Searching 20,000 Text Files With SQLite FTS5 and Flask

I recently needed to search through a collection of 20,000 text files. After trying basic tools like find and grep, I decided to give sqlite3 a try.

Data Preparation

Using a Jupyter Notebook, I cleaned the documents and imported them into a sqlite3 database. I used Beautiful Soup to extract text from both HTML and plain text documents. The entire cleaning process took around 5 hours. Once I had everything figured out, the actual database import step took about 30 seconds.

Full Text Search with FTS5

I created an FTS5 virtual table to enable fast full-text search with boolean logic and fuzzy matching. This allowed me to quickly find relevant files.

I wrote a second Jupyter Notebook to provide a simple notebook cell based UI for querying and retrieving documents. That worked, but I wanted to make things even more convenient.
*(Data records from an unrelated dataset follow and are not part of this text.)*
Relaxed structures: Ti2IrSi2

In Ti2IrSi2, one Ir atom in 6 was replaced by Mn or Ru. All runs used one cell of 30 atoms, in which the atoms and the lattice relaxed.

Ti2IrSi2 (C2/m), relaxed in r2SCAN+rVV10:
{"group": "C2/m", "cell": {"a": 9.718, "b": 3.855, "c": 8.971, "beta": 118.05}, "sites": [["Ir", "4i", 0.219, 0.5, 0.8656], ["Si", "4i", 0.0304, 0.5, 0.3831], ["Si", "4i", 0.1338, 0.5, 0.0779], ["Ti", "4i", 0.0097, 0, 0.1814], ["Ti", "4i", 0.1799, 0, 0.5986]]}

Mn substituting for Ir in Ti2IrSi2 (C2/m), 1 in 6, relaxed in r2SCAN:
30
Lattice="4.8299 -5.7931 -0.0106 -4.8299 -5.7931 0.0106 4.1909 0 -7.945" pbc="T T T"
Si 5.205 -9.714 -7.288
Si 5.172 -5.793 -7.324
Si 5.205 -1.873 -7.288
Ir 6.347 -7.732 -6.893
Mn 1.568 -5.793 -6.932
Ir 6.347 -3.854 -6.893
Ti 3.445 -7.648 -6.539
Ti -1.265 -5.793 -6.501
Ti 3.445 -3.938 -6.539
Si 2.882 -9.647 -4.91
Si 2.785 -5.793 -4.928
Si 2.882 -1.939 -4.91
Ti 5.584 -5.793 -4.758
Ti 0.772 -7.708 -4.748
Ti 0.772 -3.879 -4.748
Ti 3.425 -7.709 -3.198
Ti -1.41 -5.793 -3.182
Ti 3.425 -3.877 -3.198
Si 1.316 -9.653 -3.049
Si 1.297 -5.793 -3.028
Si 1.316 -1.933 -3.049
Ti 0.675 -7.735 -1.42
Ti 5.534 -5.793 -1.412
Ti 0.675 -3.852 -1.42
Ir -2.157 -7.719 -1.054
Ir 2.683 -5.793 -1.064
Ir -2.157 -3.868 -1.054
Si -0.959 -9.654 -0.618
Si -0.984 -5.793 -0.616
Si -0.959 -1.933 -0.618

Mn substituting for Ir in Ti2IrSi2 (C2/m), 1 in 6, relaxed in PBEsol:
30
Lattice="4.8088 -5.7701 0.0039 -4.8088 -5.7701 -0.0039 4.1489 0 -7.884" pbc="T T T"
Si 5.15 -9.675 -7.215
Si 5.119 -5.77 -7.25
Si 5.15 -1.866 -7.215
Mn 1.532 -5.77 -6.879
Ir 6.301 -7.701 -6.829
Ir 6.301 -3.839 -6.829
Ti 3.418 -7.632 -6.494
Ti -1.286 -5.77 -6.469
Ti 3.418 -3.908 -6.494
Si 2.869 -9.609 -4.869
Si 2.776 -5.77 -4.896
Si 2.869 -1.931 -4.869
Ti 0.763 -7.671 -4.719
Ti 5.553 -5.77 -4.712
Ti 0.763 -3.869 -4.719
Ti 3.391 -7.676 -3.168
Ti -1.422 -5.77 -3.163
Ti 3.391 -3.864 -3.168
Si 1.286 -9.613 -3.028
Si 1.274 -5.77 -3.006
Si 1.286 -1.927 -3.028
Ti 0.671 -7.701 -1.403
Ti 5.505 -5.77 -1.391
Ti 0.671 -3.839 -1.403
Ir -2.157 -7.686 -1.054
Ir 2.668 -5.77 -1.05
Ir -2.157 -3.854 -1.054
Si -0.948 -9.612 -0.63
Si -0.975 -5.77 -0.621
Si -0.948 -1.928 -0.63

Mn substituting for Ir in Ti2IrSi2 (C2/m), 1 in 6, relaxed in r2SCAN+rVV10:
30
Lattice="4.8195 -5.7803 -0.0075 -4.8195 -5.7803 0.0075 4.1769 0 -7.9253" pbc="T T T"
Si 5.186 -9.693 -7.266
Si 5.152 -5.78 -7.303
Si 5.186 -1.868 -7.266
Ir 6.329 -7.714 -6.873
Mn 1.561 -5.78 -6.915
Ir 6.329 -3.846 -6.873
Ti 3.434 -7.634 -6.524
Ti -1.27 -5.78 -6.489
Ti 3.434 -3.926 -6.524
Si 2.875 -9.625 -4.896
Si 2.779 -5.78 -4.915
Si 2.875 -1.935 -4.896
Ti 0.766 -7.691 -4.737
Ti 5.568 -5.78 -4.745
Ti 0.766 -3.87 -4.737
Ti 3.416 -7.691 -3.189
Ti -1.408 -5.78 -3.175
Ti 3.416 -3.869 -3.189
Si 1.308 -9.632 -3.042
Si 1.29 -5.78 -3.022
Si 1.308 -1.929 -3.042
Ti 0.674 -7.717 -1.415
Ti 5.522 -5.78 -1.405
Ti 0.674 -3.844 -1.415
Ir -2.154 -7.702 -1.053
Ir 2.676 -5.78 -1.061
Ir -2.154 -3.859 -1.053
Si -0.954 -9.632 -0.619
Si -0.981 -5.78 -0.618
Si -0.954 -1.929 -0.619

Ru substituting for Ir in Ti2IrSi2 (C2/m), 1 in 6, relaxed in r2SCAN:
30
Lattice="4.8556 -5.8041 -0.007 -4.8556 -5.8041 0.007 4.2071 0 -7.9465" pbc="T T T"
Si 5.19 -9.68 -7.311
Si 5.186 -5.804 -7.322
Si 5.19 -1.928 -7.311
Ir 6.38 -7.737 -6.886
Ru 1.518 -5.804 -6.911
Ir 6.38 -3.871 -6.886
Ti 3.513 -7.719 -6.522
Ti -1.309 -5.804 -6.5
Ti 3.513 -3.889 -6.522
Si 2.892 -9.669 -4.904
Si 2.854 -5.804 -4.917
Si 2.892 -1.939 -4.904
Ti 5.621 -5.804 -4.756
Ti 0.77 -7.742 -4.748
Ti 0.77 -3.866 -4.748
Ti 3.44 -7.728 -3.198
Ti -1.417 -5.804 -3.185
Ti 3.44 -3.88 -3.198
Si 1.321 -9.674 -3.043
Si 1.317 -5.804 -3.037
Si 1.321 -1.934 -3.043
Ti 0.679 -7.743 -1.427
Ti 5.536 -5.804 -1.438
Ti 0.679 -3.865 -1.427
Ir -2.17 -7.736 -1.06
Ir 2.696 -5.804 -1.063
Ir -2.17 -3.872 -1.06
Si -0.974 -9.668 -0.625
Si -0.978 -5.804 -0.624
Si -0.974 -1.94 -0.625

Ru substituting for Ir in Ti2IrSi2 (C2/m), 1 in 6, relaxed in PBEsol:
30
Lattice="4.8296 -5.7876 0.0072 -4.8296 -5.7876 -0.0072 4.1615 0 -7.8865" pbc="T T T"
Si 5.134 -9.654 -7.235
Si 5.128 -5.788 -7.248
Si 5.134 -1.921 -7.235
Ru 1.494 -5.788 -6.864
Ir 6.328 -7.715 -6.825
Ir 6.328 -3.86 -6.825
Ti 3.472 -7.7 -6.48
Ti -1.327 -5.788 -6.471
Ti 3.472 -3.875 -6.48
Si 2.876 -9.641 -4.864
Si 2.84 -5.788 -4.88
Si 2.876 -1.934 -4.864
Ti 0.759 -7.72 -4.716
Ti 5.584 -5.788 -4.711
Ti 0.759 -3.855 -4.716
Ti 3.404 -7.706 -3.169
Ti -1.426 -5.788 -3.171
Ti 3.404 -3.87 -3.169
Si 1.29 -9.647 -3.022
Si 1.287 -5.788 -3.017
Si 1.29 -1.929 -3.022
Ti 0.676 -7.721 -1.409
Ti 5.506 -5.788 -1.409
Ti 0.676 -3.855 -1.409
Ir -2.165 -7.714 -1.061
Ir 2.676 -5.788 -1.05
Ir -2.165 -3.861 -1.061
Si -0.961 -9.64 -0.639
Si -0.967 -5.788 -0.638
Si -0.961 -1.935 -0.639

Ru substituting for Ir in Ti2IrSi2 (C2/m), 1 in 6, relaxed in r2SCAN+rVV10:
30
Lattice="4.845 -5.7917 -0.0043 -4.845 -5.7917 0.0043 4.1936 0 -7.9273" pbc="T T T"
Si 5.172 -9.659 -7.29
Si 5.168 -5.792 -7.302
Si 5.172 -1.924 -7.29
Ir 6.362 -7.721 -6.867
Ru 1.511 -5.792 -6.895
Ir 6.362 -3.863 -6.867
Ti 3.501 -7.704 -6.507
Ti -1.311 -5.792 -6.488
Ti 3.501 -3.88 -6.507
Si 2.885 -9.648 -4.89
Si 2.848 -5.792 -4.904
Si 2.885 -1.935 -4.89
Ti 0.766 -7.726 -4.738
Ti 5.605 -5.792 -4.743
Ti 0.766 -3.858 -4.738
Ti 3.432 -7.711 -3.189
Ti -1.415 -5.792 -3.178
Ti 3.432 -3.872 -3.189
Si 1.314 -9.653 -3.037
Si 1.31 -5.792 -3.031
Si 1.314 -1.93 -3.037
Ti 0.678 -7.726 -1.423
Ti 5.524 -5.792 -1.431
Ti 0.678 -3.857 -1.423
Ir -2.166 -7.72 -1.059
Ir 2.689 -5.792 -1.06
Ir -2.166 -3.864 -1.059
Si -0.969 -9.647 -0.626
Si -0.974 -5.792 -0.625
Si -0.969 -1.936 -0.626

Web-Based Search UI with Flask

I built a simple web-based search UI using Flask. To create and debug the Flask server, I used Visual Studio Code with their excellent Flask tutorial.

Lessons Learned

  • Jupyter Notebooks are a useful tool for data cleaning and import.
  • sqlite and FTS5 works well for simple document search applications.
  • Flask is an easy-to-use library for simple web servers.
  • Visual Studio Code is great for creating and debugging Flask servers.

Room for Improvement

  • The UI could be improved by using a design system like Bootstrap.

Overall, I was able to create a functional search tool that can handle a my collection of text files. It took about 10 hours of work, and I learned a few things along the way.

Two thumbs up, would hack again!